#### WORK INSTRUCTIONS
Read the blog post about BBC Television Centre and state which studio's viewing gallery the writer stood in while The Saturday Show's set was being dismantled.

Friday, 15 March 2013

Farewell to the Concrete Doughnut

I can't claim to have any great association with BBC Television Centre other than, like most, a long-term viewer of output from within its walls.  But in a way that's the best association of all - you feel like you know the place inside out despite having only visited on a handful of occasions.  So, like any self-respecting telegeek, I'm more than a little sad that this month sees Auntie bidding farewell to the good old Concrete Doughnut.


Growing up and watching too much telly, TVC simply looked like the most fun place you could hope to work.  Saturdays in particular showed it at its best, starting the day with the imperial behemoths of Going Live! and Live & Kicking making the most of their studios and indeed the whole building.  Grandstand then straddled the entire afternoon with a backdrop apparently of the bustling sport department hard at work.  Saturday night entertainment - either the Generation Game, Noel's House Party or The National Lottery Live - would show the larger studios at their best and finally Match of the Day would round things off.  And I haven't even mentioned news, weather or continuity yet, all of which was in the mix too.

Particularly for my generation the building was made into something of an icon by the title sequence of Live and Kicking, which turned TV Centre into a pinball machine.  Every Saturday morning for seven years the image of TV Centre was placed into the minds of millions of children.  Not only was it one of the best title sequences ever created, it ensured that no-one could miss where the programme was being made.  That iconic shot of the ball bursting out of the wall of TC1 signals the start of the weekend to many twenty-and-thirty-somethings.

I first visited TV Centre in September 2002 with my good friend Chris.  We'd booked to go on the famous guided tour of the building.  Famous mainly because it wasn't that good, and because it barely changed in the decade it operated for.  Like most, I have to admit that when the famous facade first appeared into view as we arrived on the Central Line I was a little underwhelmed.  You forget that on Children In Need night every spotlight in West London is pointed at the frontage to make it look glitzy, and that there was an awful lot of post-production on that famous Live and Kicking title sequence.  It just didn't look that....big, which is ironic because the site is famously huge.  You can read about our trip here.  I have to admit that the 18-year-old me was a little economical with the truth about the tour, mainly because the tour guide I mention was keen to get a good write-up.  I also don't mention that due to joining the wrong queue Chris and I almost ended up on an early edition of Dick and Dom in da Bungalow! Unsurprisingly the tour groups were kept away from most actual TV, so the most interesting bit for me was standing in the viewing gallery of TC6 watching The Saturday Show's set being dismantled (that Saturday morning obsession surviving my childhood!).  A depressing amount of time was then spent showing off a demonstration chromakey green screen (is there really anyone left who doesn't know about that?) and finally a tedious quiz in a box room away from anything telly-related.  But still - you got to go inside, and that was good enough for me.

#### SUPPLIED DATA
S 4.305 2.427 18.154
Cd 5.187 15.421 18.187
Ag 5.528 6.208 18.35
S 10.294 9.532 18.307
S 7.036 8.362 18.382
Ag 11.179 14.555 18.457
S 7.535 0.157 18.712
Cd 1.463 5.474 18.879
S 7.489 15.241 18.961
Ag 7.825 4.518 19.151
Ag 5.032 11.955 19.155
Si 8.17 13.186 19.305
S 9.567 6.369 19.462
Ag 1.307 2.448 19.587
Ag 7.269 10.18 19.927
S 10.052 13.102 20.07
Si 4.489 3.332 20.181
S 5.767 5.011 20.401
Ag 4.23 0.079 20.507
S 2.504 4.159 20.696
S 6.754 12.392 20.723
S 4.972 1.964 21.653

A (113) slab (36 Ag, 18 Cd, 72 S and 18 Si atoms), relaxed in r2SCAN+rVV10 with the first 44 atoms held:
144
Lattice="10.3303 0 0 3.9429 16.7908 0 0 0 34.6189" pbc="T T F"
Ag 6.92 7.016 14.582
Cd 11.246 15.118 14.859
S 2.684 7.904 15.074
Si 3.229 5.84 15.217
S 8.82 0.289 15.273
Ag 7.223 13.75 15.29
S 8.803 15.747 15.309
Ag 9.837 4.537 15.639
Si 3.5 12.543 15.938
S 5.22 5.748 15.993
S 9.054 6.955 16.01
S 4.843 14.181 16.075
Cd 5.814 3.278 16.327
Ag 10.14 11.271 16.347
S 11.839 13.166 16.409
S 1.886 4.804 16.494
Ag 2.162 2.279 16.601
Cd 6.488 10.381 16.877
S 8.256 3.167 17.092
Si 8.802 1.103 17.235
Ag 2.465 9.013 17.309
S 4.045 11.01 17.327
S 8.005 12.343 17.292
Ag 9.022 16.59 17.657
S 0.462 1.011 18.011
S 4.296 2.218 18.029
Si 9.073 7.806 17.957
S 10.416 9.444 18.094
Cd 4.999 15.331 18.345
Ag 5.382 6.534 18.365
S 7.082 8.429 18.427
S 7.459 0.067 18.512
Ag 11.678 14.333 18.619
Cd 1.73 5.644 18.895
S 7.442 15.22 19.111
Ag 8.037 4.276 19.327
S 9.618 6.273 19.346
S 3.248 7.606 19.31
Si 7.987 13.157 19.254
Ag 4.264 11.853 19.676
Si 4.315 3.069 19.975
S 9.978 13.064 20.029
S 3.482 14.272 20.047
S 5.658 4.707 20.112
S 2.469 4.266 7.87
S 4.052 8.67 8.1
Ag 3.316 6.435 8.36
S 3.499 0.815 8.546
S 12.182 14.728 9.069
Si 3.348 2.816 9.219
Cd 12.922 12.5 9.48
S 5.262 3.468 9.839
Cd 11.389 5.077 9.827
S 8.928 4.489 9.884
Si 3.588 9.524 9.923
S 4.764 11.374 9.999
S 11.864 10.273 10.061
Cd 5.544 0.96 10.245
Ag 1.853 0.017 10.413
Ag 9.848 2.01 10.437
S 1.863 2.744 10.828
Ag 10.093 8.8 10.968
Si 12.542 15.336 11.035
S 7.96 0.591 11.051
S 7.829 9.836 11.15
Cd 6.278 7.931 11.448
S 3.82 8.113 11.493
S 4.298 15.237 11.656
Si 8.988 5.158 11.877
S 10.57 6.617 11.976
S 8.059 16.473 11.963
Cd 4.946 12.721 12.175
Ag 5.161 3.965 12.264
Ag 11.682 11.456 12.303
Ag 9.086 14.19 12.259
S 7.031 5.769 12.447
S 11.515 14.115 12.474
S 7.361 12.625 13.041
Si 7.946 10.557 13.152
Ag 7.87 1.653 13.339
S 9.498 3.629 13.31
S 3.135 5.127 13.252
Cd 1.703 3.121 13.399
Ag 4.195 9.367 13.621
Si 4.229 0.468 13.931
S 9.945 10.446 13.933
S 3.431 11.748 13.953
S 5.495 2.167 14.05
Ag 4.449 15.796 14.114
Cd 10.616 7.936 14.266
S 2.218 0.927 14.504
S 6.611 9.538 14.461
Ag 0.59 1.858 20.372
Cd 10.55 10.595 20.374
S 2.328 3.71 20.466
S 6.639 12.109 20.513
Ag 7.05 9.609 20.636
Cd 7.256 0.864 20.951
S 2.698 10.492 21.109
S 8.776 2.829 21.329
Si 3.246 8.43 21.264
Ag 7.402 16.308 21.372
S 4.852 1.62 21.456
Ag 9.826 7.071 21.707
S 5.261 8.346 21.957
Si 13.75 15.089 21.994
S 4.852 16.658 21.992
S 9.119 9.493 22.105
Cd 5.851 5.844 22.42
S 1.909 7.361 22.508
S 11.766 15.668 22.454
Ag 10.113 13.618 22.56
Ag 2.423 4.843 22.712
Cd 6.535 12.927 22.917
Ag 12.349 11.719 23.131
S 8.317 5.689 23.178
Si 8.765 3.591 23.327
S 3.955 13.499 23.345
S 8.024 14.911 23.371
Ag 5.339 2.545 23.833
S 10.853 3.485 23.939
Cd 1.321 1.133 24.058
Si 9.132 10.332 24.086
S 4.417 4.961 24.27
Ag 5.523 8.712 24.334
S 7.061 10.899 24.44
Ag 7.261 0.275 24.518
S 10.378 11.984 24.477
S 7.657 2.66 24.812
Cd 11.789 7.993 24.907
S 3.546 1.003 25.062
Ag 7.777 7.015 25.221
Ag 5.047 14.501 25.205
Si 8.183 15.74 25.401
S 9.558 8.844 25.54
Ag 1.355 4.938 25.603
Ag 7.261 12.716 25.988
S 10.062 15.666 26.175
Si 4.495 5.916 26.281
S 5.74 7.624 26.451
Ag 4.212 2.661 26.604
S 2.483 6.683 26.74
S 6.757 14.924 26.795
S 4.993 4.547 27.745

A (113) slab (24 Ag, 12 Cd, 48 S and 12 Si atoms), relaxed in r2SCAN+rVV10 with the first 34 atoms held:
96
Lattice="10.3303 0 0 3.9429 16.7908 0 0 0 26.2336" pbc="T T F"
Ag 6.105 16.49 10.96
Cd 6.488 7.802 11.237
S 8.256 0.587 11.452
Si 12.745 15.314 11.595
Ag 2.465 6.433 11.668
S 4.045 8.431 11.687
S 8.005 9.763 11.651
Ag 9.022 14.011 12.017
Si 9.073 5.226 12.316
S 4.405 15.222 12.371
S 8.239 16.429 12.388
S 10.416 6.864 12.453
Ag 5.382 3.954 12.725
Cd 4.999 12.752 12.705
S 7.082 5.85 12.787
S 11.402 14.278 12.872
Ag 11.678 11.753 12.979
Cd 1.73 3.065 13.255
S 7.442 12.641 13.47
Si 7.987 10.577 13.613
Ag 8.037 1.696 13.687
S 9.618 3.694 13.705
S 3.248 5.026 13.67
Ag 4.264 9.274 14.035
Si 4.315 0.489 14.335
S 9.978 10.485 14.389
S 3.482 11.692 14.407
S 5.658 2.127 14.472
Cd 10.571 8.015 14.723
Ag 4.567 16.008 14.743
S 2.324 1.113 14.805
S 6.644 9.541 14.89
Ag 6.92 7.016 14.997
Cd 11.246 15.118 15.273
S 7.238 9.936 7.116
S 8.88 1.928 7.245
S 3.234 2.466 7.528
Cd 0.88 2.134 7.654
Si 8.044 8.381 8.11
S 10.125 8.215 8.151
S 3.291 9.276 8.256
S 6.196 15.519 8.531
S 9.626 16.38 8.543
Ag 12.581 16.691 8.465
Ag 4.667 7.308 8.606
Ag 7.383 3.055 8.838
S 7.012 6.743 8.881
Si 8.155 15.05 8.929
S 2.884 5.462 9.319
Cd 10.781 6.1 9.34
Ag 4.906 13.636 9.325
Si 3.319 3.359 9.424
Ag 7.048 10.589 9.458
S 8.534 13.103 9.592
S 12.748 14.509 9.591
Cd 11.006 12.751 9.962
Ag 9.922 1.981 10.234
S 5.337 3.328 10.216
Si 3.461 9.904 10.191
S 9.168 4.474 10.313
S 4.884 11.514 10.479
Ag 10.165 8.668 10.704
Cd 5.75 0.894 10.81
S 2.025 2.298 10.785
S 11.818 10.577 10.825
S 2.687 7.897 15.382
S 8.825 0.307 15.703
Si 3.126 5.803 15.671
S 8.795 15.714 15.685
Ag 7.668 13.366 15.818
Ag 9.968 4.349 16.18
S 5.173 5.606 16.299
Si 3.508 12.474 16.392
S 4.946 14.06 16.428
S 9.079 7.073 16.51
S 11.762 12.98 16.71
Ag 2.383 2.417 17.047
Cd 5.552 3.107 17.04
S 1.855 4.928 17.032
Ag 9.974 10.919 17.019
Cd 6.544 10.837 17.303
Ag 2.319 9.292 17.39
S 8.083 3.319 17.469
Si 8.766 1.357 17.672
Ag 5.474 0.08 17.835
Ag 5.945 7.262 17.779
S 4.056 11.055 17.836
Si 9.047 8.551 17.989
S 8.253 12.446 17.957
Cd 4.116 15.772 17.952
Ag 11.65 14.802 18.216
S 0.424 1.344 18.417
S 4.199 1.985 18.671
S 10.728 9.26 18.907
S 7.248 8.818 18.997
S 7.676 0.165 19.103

#### ANSWER BELOW
TC6